Anyone who is remotely interested in Maltese literature will be familiar with the work of Joe Friggieri. Among his output are five plays, three poetry collections, a stack of music lyrics and, perhaps most notably, short story collections that include the perenially popular L-Istejjer tar-Ronnie (The Ronnie chronicles) and Ħrejjef għal Żmienna (Tales for our times).

This book is an elegantly-produced collection of 25 short – very short at times – stories. Structurally and thematically, variety is the name of the game here. The one constant is the pared-down quality of Friggieri’s prose.

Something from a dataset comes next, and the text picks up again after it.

Calculated properties

When triclinic Br<sub>2</sub>Cl<sub>2</sub>NbV (space group P-1) is calculated with r2SCAN+U+rVV10, the volume per atom is 23.7 A^3/atom. Experiment gives Cl4FeNa (P212121) a volume of 26.45 Å³/atom (diffraction). When orthorhombic Cl<sub>4</sub>FeNa (space group P2<sub>1</sub>2<sub>1</sub>2<sub>1</sub>) is calculated with r2SCAN+U, the volume per atom is 26.3 A^3/atom. We ran r²SCAN on rhombohedral GdPbPdRh<sub>3</sub> (space group R3m) and found that its volume per atom is 18.2 A^3/atom. We ran r²SCAN on monoclinic B<sub>3</sub>GdW (space group P2<sub>1</sub>/m) and found that its volume per atom is 11.6 A^3/atom. We ran rev-vdW-DF2 on rhombohedral LiP<sub>2</sub>Sn<sub>2</sub> (space group R-3m) and found that its volume per atom is 22.2 A^3/atom. When ThCr2Si2-type Co<sub>2</sub>Si<sub>2</sub>Sr (space group I4/mmm) is calculated with GGA-PBEsol, the volume per atom is 15.9 A^3/atom. When Pd3Bi (space group Pm-3m) is calculated with r²SCAN, the volume per atom is 17.3 A^3/atom. We ran r2SCAN+rVV10 on tetragonal AsTe<sub>2</sub>Tl (space group I4<sub>1</sub>md) and found that its volume per atom is 30.7 A^3/atom. When tetragonal Cs<sub>2</sub>Li<sub>2</sub>Te<sub>4</sub>Ti (space group P4<sub>2</sub>/mcm) is calculated with GGA-PBE, the volume per atom is 37.9 A^3/atom. When monoclinic Ga<sub>2</sub>Mn<sub>5</sub>O<sub>12</sub>Pt (space group C2/m) is calculated with GGA-PBEsol, the volume per atom is 9.7 A^3/atom. We ran GGA-PBE on ZnSiF6 (space group R-3) and found that its volume per atom is 12.0 A^3/atom. We ran r²SCAN on tetragonal Co<sub>3</sub>Mn<sub>2</sub> (space group I4/mmm) and found that its volume per atom is 11.8 A^3/atom. We ran GGA-PBE on orthorhombic LaNi (space group Cmcm) and found that its volume per atom is 23.1 A^3/atom. We ran r2SCANh on triclinic AlLi<sub>3</sub>S<sub>4</sub>Zn (space group P1) and found that its volume per atom is 18.6 A^3/atom. We ran r2SCAN+rVV10 on rhombohedral Cl<sub>6</sub>CuFe (space group R3) and found that its volume per atom is 22.2 A^3/atom. When orthorhombic Cl<sub>6</sub>FeMn<sub>2</sub> (space group Pnnm) is calculated with HSE06, the volume per atom is 22.3 A^3/atom. We ran r2SCAN+rVV10 on Na2MgCl4 (space group Pbam) and found that its volume per atom is 21.7 A^3/atom. We ran r²SCAN on monoclinic Fe<sub>4</sub>Na<sub>3</sub>O<sub>8</sub> (space group C2/m) and found that its volume per atom is 11.1 A^3/atom. Experiment gives CoF3 (R-3c) a volume of 12.09 Å³/atom (diffraction). When tetragonal CoF<sub>3</sub> (space group I4/m) is calculated with r2SCAN+U, the volume per atom is 12.9 A^3/atom. When KAlTiO4 (space group P31c) is calculated with r²SCAN, the volume per atom is 16.4 A^3/atom. We ran r2SCAN+rVV10 on trigonal S<sub>4</sub>Te<sub>2</sub>Zr<sub>3</sub> (space group P3m1) and found that its volume per atom is 25.5 A^3/atom. We ran r²SCAN on trigonal CaCuITe (space group P3m1) and found that its volume per atom is 30.0 A^3/atom. We ran GGA-PBEsol on Sc5Mg3Rh2Cd2 (space group F-43m) and found that its volume per atom is 20.7 A^3/atom. As measured, F2Mn (P42/mnm) has a volume of 13.10 Å³/atom (diffraction). We ran r2SCAN+U on monoclinic F<sub>2</sub>Mn (space group P2<sub>1</sub>/c) and found that its volume per atom is 12.2 A^3/atom.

Readers looking for language acrobatics will be disappointed, but it is precisely the economical simplicity of words that makes these pieces so beguiling.

To those who know the man, this will not come as a surprise. Friggieri has a way with words that fires up the most mundane of subjects and the stalest of jokes.

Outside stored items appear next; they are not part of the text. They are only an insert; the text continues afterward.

Simulation summary

Formula & Symmetry & System & Theory & Remark & Substitution energy [eV] \\
\hline
Cu2HgSiS2Te2 & C2 & Pb substituting for Cu, 1 in 8 & vdW-DF & doubtful: it includes the strain energy of another functional's geometry & 0.3 \\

First-principles data

formula & space group & theory & remark & E$_{mix}$ (ref. MnPt$_{3}$O$_{6}$ and MnPd$_{3}$O$_{6}$, both Cmmm) [meV/atom] \\
\hline
manganese palladium platinum oxide (MnPd$_{2}$PtO$_{6}$) & Cmmm & HISS & doubtful: the cell and its end members may not have kept one structure & 67.61 \\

First-principles data

Formula  Symmetry  Theory  Remark  ΔE<sub>f</sub> [eV per atom]  experiment
Cd<sub>2</sub>SSe  R-3m  r2SCAN meta-GGA  -  -0.7  -
MoC  P6<sub>3</sub>/mmc  HSE06 hybrid DFT  -  0.0  MoC (phase not stated): formation enthalpy = -28.5 kJ/mol (298.15 K)
Fe<sub>2</sub>Pt<sub>6</sub>CuAg  Cm  PET-OMat-S (machine-learned potential)  -  -0.1  -
TiAg  P4/mmm  r²SCAN-L  -  0.2  TiAg (P4/nmm): formation enthalpy = -3.199 kJ/mol (powder, direct synthesis calorimetry)
Ni<sub>2</sub>CuGa  P4/mmm  HSE06 hybrid DFT  doubtful: it includes the strain energy of another functional's geometry  -0.3  -
Ta<sub>3</sub>PtS<sub>4</sub>Te<sub>4</sub>  R3m  BEEF-vdW  doubtful: it includes the strain energy of another functional's geometry  -0.6  -
Ba3C  Cmme  r²SCAN+D3(BJ)  -  0.5  -
MgPbSnTe<sub>3</sub>  P3m1  r2SCAN meta-GGA  -  -0.6  -
CsK2AsO4  I-42m  MACE-MPA-0+D3(BJ) (machine-learned potential)  -  -1.9  -
FeRh<sub>4</sub>Si<sub>2</sub>  R-3m  OFR2  -  -0.6  -
L1₂-ordered Pt<sub>3</sub>Ag  -  RPA@PBEsol  doubtful: it includes the strain energy of another functional's geometry  0.0  -
Cu<sub>4</sub>MgHgSn<sub>2</sub>Se<sub>4</sub>Te<sub>4</sub>  Amm2  vdW-DF2  doubtful: it includes the strain energy of another functional's geometry  -0.2  -
TaV<sub>2</sub>C  Cmcm  MACE-MPA-0 (machine-learned potential)  -  -0.3  -
SrCd2H6  C2/m  PBEsol+D3(BJ)  doubtful: it includes the strain energy of another functional's geometry  0.0  -
Au<sub>2</sub>Cu<sub>3</sub>  I4/mmm  r2SCAN meta-GGA  -  0.0  -
Mg<sub>3</sub>Zn<sub>5</sub>S<sub>6</sub>Se<sub>2</sub>  P3m1  PET-MAD-S 1.6 (machine-learned potential)  -  -1.2  -
LaCeCu<sub>2</sub>Ge<sub>2</sub>  P-6m2  MACE-MPA-0 (machine-learned potential)  -  -0.6  -
CdSrPBr  R3m  HSE06 hybrid DFT  -  -1.2  -
In<sub>3</sub>Al<sub>2</sub>Ga<sub>2</sub>P<sub>2</sub>As<sub>5</sub>  Cm  PET-OMat-S (machine-learned potential)  -  -0.3  -
CaLaRh<sub>4</sub>Ge<sub>4</sub>  P4/mmm  DFT (PBEsol)  -  -0.9  -
BaSP<sub>2</sub>O<sub>8</sub>  C2/m  DFT (PBEsol)  -  -2.0  -
SnTaNbTe<sub>6</sub>  Cm  mBEEF  doubtful: it includes the strain energy of another functional's geometry  -0.3  -
MoSeTe  C2/m  optB88-vdW  -  -0.3  -
Co<sub>5</sub>AlCu  I4mm  PET-OMat-S (machine-learned potential)  -  0.0  -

Simulation summary

trigonal BiPdSbO<sub>6</sub> (P312)
functional: r2SCAN
optical permittivity ε<sub>opt</sub>: 6.88
ionic dielectric constant ε<sub>ion</sub>: 16.3
real part of the refractive index: 2.62
birefringence Δn: 0.141
sub-bandgap reflectance: 0.201
electronic contribution to the polarizability: 18.8 Å³ per formula unit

Within HLE17, cubic aluminium phosphide (+3.6% uniaxial strain along [111]) is found to have a calculated smallest direct gap of 3.456 eV. In experiments on unstrained AlP (F-43m), the smallest direct gap is 3.6 eV (298 K).

trigonal GeBi4STe6 (P-3m1) was studied in r2SCAN+rVV10, where its lowest optical phonon at the zone centre (negative if imaginary) equals 13.50 cm⁻¹.

orthorhombic TiMo2Al9 (Fmmm) was studied in DFT-r2SCAN, where its volume equals 15.0 Å³ per atom.

rhombohedral Sn3Si4C3 (R3m) was studied in PET-OMat-S (machine-learned potential), where its shear modulus (Hill average) equals 43.68 GPa, its Young's modulus (Hill average) equals 111.8 GPa, its elastic constant C11 equals 134.0 GPa, its elastic constant C12 equals 41.47 GPa, its elastic constant C13 equals 61.36 GPa and its elastic constant C33 equals 184.3 GPa.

Formula  Symmetry  Method  Result
Mn2Co2NiPtAl2  P-4m2  r²SCAN  average Bader charge of Mn 0.63 e; average Bader charge of Co -0.71 e; average Bader charge of Ni -1.28 e; average Bader charge of Pt -2.35 e; average Bader charge of Al 1.90 e
CuCdVO₄  Cmcm  r²SCAN  average Bader charge of Cu 0.82 e; average Bader charge of Cd 1.40 e; average Bader charge of V 2.23 e; average Bader charge of O -1.11 e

Computed values

We ran r2SCAN on cubic Cs$_{4}$HgGa$_{12}$Sb$_{6}$P$_{4}$ (space group I$\bar{4}$3m, no. 217) (temperature: 300) and found that its four-phonon scattering rate of heat-carrying phonons normalized to their total rate at 300 K (Boltzmann equation, r2SCAN functional) is 8.7 %.

We ran r2SCAN on tetragonal Zn$_{3}$CoS$_{4}$ (space group I$\bar{4}$2m, no. 121) (temperature: 300) and found that its four-phonon scattering rate of heat-carrying phonons normalized to their total rate at 300 K (Boltzmann equation, r2SCAN functional) is 20.5 % and its phonon mean free path at which the normalized cumulative κ$_{L}$ reaches 0.5 (BTE with r2SCAN, T = 300 K) is 406.2 nm.

When Sr2EuMgSi2O8 (space group P21/c) (temperature: 300) is calculated with r2SCAN, the four-phonon scattering rate of heat-carrying phonons normalized to their total rate at 300 K (Boltzmann equation, r2SCAN functional) is 18.1 % and the phonon mean free path at which the normalized cumulative κ$_{L}$ reaches 0.5 (BTE with r2SCAN, T = 300 K) is 2.9 nm.

When tetragonal PaMnCSb (space group P4/nmm, no. 129) (temperature: 300) is calculated with r2SCAN, the four-phonon scattering rate of heat-carrying phonons normalized to their total rate at 300 K (Boltzmann equation, r2SCAN functional) is 7.4 % and the phonon mean free path at which the normalized cumulative κ$_{L}$ reaches 0.5 (BTE with r2SCAN, T = 300 K) is 29.5 nm.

YTiNbO<sub>6</sub> [P2<sub>1</sub>/c, no. 14] by DFT-r2SCAN → elastic constant (C44) 68.4 GPa, elastic constant (C55) 73.2 GPa, elastic constant (C66) 102 GPa, elastic constant (C15) 4.2 GPa, elastic constant (C25) 4.9 GPa, elastic constant (C35) 0.6 GPa
KNaPtF<sub>6</sub> [P312, no. 149] by DFT-r2SCAN → mean electron mass 13.00 m_e
Pt<sub>3</sub>Ga<sub>2</sub>S<sub>2</sub> [R-3m, no. 166] by DFT-r2SCAN → colour CIELAB (L*) 74, colour CIELAB (a*) -1, colour CIELAB (b*) 11, colour CIELAB (C*) 11
ErCu3O2(SeO3)2Cl francisite by DFT-r2SCAN → hole mass (along b) 1.0 m_e, hole mass (along a) 2.6 m_e, hole mass (along c) 12 m_e
C<sub>12</sub>H<sub>14</sub>Br<sub>2</sub>CuN<sub>2</sub> [P2<sub>1</sub>/c, no. 14] by r2SCAN+rVV10 → mean Bader basin volume (N) 12.3 Å³, mean Bader basin volume (H) 6.6 Å³, mean Bader basin volume (Cu) 12.2 Å³, mean Bader basin volume (C) 10.3 Å³, mean Bader basin volume (Br) 36.0 Å³
ZrNb<sub>3</sub>S<sub>6</sub> [P6<sub>3</sub>22, no. 182] by DFT-r2SCAN → states at the Fermi level 0.088 per eV per atom
LiBaP [P-6m2, no. 187] by r2SCAN+rVV10 → electron density of states mass 0.35 m_e, effective density of conduction states at 300 K 5.2e+18 per cm³, distance to the next conduction band 1.90 eV, hole mass 0.32 m_e, hole density of states mass 0.59 m_e, effective density of valence states at 300 K 1.1e+19 per cm³
Y<sub>2</sub>Zn<sub>2</sub>Se [R-3m, no. 166] by DFT-r2SCAN → width of hyperbolic range 0.00 eV, mean interband ε2 from 800 to 2500 nm 22
YPdSb2 [P4/nmm] by DFT-r2SCAN → states at the Fermi level per eV per atom of its element (Y 4d) 0.57, states at the Fermi level per eV per atom of its element (Pd 4d) 0.41, states at the Fermi level per eV per atom of its element (Sb 5s) 0.032, states at the Fermi level per eV per atom of its element (Sb 5p) 0.50
Ca<sub>3</sub>Ir<sub>3</sub>Zn [Cmcm, no. 63] by DFT-r2SCAN → absorption of a small sphere in water (400 to 700 nm) 17 μm²/μm³, absorption of a small sphere in water (700 to 1350 nm) 6.4 μm²/μm³
ZrPt2Cu [Pmmn] by DFT-r2SCAN → interband ε2 (0.5 eV) 22, interband ε2 (0.75 eV) 28, interband ε2 (1 eV) 22, interband ε2 (1.25 eV) 19, interband ε2 (1.5 eV) 22, interband ε2 (2 eV) 23
FeCo<sub>5</sub>Al<sub>6</sub> [Cmmm, no. 65] by DFT-r2SCAN → states at the Fermi level 0.18 per eV per atom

* cubic hafnium zinc nitride (Hf3Zn3N) (Fd-3m), dilute O incorporated on the N sublattice: r2SCAN meta-GGA (remark: with a chemical potential of -3.96 eV for the replaced atom) heat of solution from its element -5.23 eV
* tetragonal magnesium ruthenium oxide (MgRu2O6) (P42/mnm), (101)-oriented surface, O-terminated, with RuO beneath: r2SCAN meta-GGA outer atoms move out from slab middle (O) 0.92 Å
* orthorhombic strontium rhodium boride (SrRh2B2) (Fddd), (001)-oriented surface, Rh-terminated, with SrB2 beneath: r2SCAN meta-GGA tensile surface stress averaged over directions 0.4 N/m
* monoclinic HfO2 (P21/c), S on O's site next to interstitial N: PBE0 (remark: S_O–N_i(-1) can rearrange into a lower defect; S_O–N_i can rearrange into a lower defect; N_i can rearrange into a lower defect; a level of S_O–N_i may be missing) binding energy (positive if they attract) (S_O(0) + N_i(-1) → S_O–N_i(-1)) 0.10 eV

First-principles data

Crystal & Symmetry & Case & Theory & V_Ir formation energy (RPA-corrected) [eV] \\
\hline
CsCl-type IrGa & Pm-3m & neutral Ir vacancy & r2SCAN with the RPA's correction & -0.20 \\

When a surface Zn atom (bonded to 4 O, and to F of the adsorbate; 1.3 Å below the adsorbate-free surface's top heavy atom) beside reacted F2 (split into F (on Ga and Zn) and F (on Ga)) on a-InGaZnO4 (6.9 OH/nm²) (adsorbed at an areal density of 0.86/nm²) is calculated with PBEsol ΔSCF on r2SCAN+rVV10 geometries (remark: its lab check passed, but had no case like this; one small patch, and a learned potential made the glass; the surface is metastable, as it has a lower form; its calibration, in a metal, may not carry over; other products may be lower), the core-level Zn 2p3/2 binding energy (from the vacuum level of the adsorbate-free surface, calibrated to one measured line) is 1026.05 eV.
When a surface Zn atom (bonded to 3 O, and to N of the adsorbate; 1.1 Å below the adsorbate-free surface's top heavy atom) beside the adsorbed product of the step OH* + aniline → NHPh* + H2O on hydroxylated (0001) surface of wurtzite ZnO with 5.6 bridging OH groups per nm² (adsorbed at an areal density of 0.92/nm²) is calculated with PBEsol ΔSCF on r2SCAN+rVV10 geometries (remark: the slab has an unscreened polarization field; the slab's own field lowers the top's lines by roughly 0.2 eV against the substrate's; its calibration, in a metal, may not carry over; the product may have lower forms), the core-level Zn 2p3/2 binding energy (from the vacuum level of the adsorbate-free surface, calibrated to one measured line) is 1024.23 eV.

The eponymous story is a good example of this. Nothing much happens by way of plot, but Friggieri’s nose for description and narration ultimately delivers a rewarding read. This and other stories in the collection (Pjazza Reġina, for example) are rather like rhopographic still life, “the depiction of those things which lack importance, the unassuming material base of life that ‘importance’ constantly overlooks”.

Polifemu (Polyphemus) explores the fuzzy and porous line between hero and monster

Some of the pieces are obviously the work of Friggieri the professor of philosophy. Polifemu (Polyphemus) explores the fuzzy and porous line between hero and monster, a theme that is well-trodden in Greek mythology (in the encounter bet­ween Theseus and the Minotaur, for example).

Il-Bejjiegħ tal-Fanali (The lamp seller) picks up on the metaphor of light as truth and wisdom and renders it into a captivating tale.

Il-Ballun tal-Ħadid (The iron ball) tells the story of a falling metal ball that very nearly kills a scientifically-minded professor of Latin literature. It’s really about how magic and rationality can co-exist: “kollox għandu l-kawża tiegħu… imma qatt ma nistgħu nkunu nafu x’se jiġri minna, ix-xorti li se tmissna”, which roughly translates as “nothing happens without a cause… but there’s no way of knowing what will come upon us, what chance might bring our way”.

If Friggieri were an anthropologist, I’d suspect that he transposed the famous granary passage from Evans-Pritchard’s book on magic among the Azande. But he is not, so I’ll call it convergent evolution.

Sejba Storika (A historic find) stands alone as a satirical poke at bureaucracy and expertise. When an ancient chest bearing the arms of Grandmaster Pinto and containing a message in a bottle is un­earthed in Rabat, a cast of heritage grandees and scholars (postmodern philosophers, theologians, conservators, historians, and so on) fall over each other with their expert advice. Since spoilers do reviews no favours, let’s just say the Sejba Storika ends up neither much of a find, nor particularly historic.

Matters of the heart, too, make an appearance. Fuq it-Tren (On the train) starts out as a brief if perceptive reflection on the different ways of getting there but soon turns into a description of the kind of force of inertia sometimes known as ‘love’.

It-Tajra tal-Baħar (The seabird) tells of the love, at once consuming and inconsumable, of a seabird for a man, and how it would head back to the cliffs and wail the night away, waiting for time to pass, heartbroken. On dark nights in spring and early summer, the cliffs along the southwestern coasts of Malta and Gozo come alive with the wails of sea­birds flying in to their nests. To me, that sound will never again feel or mean quite the same. Simple words are not to be underestimated.

Il-Fiera tal-Fuħħar u Stejjer Oħra by Joe Friggieri (Kite 2018) is available in bookshops.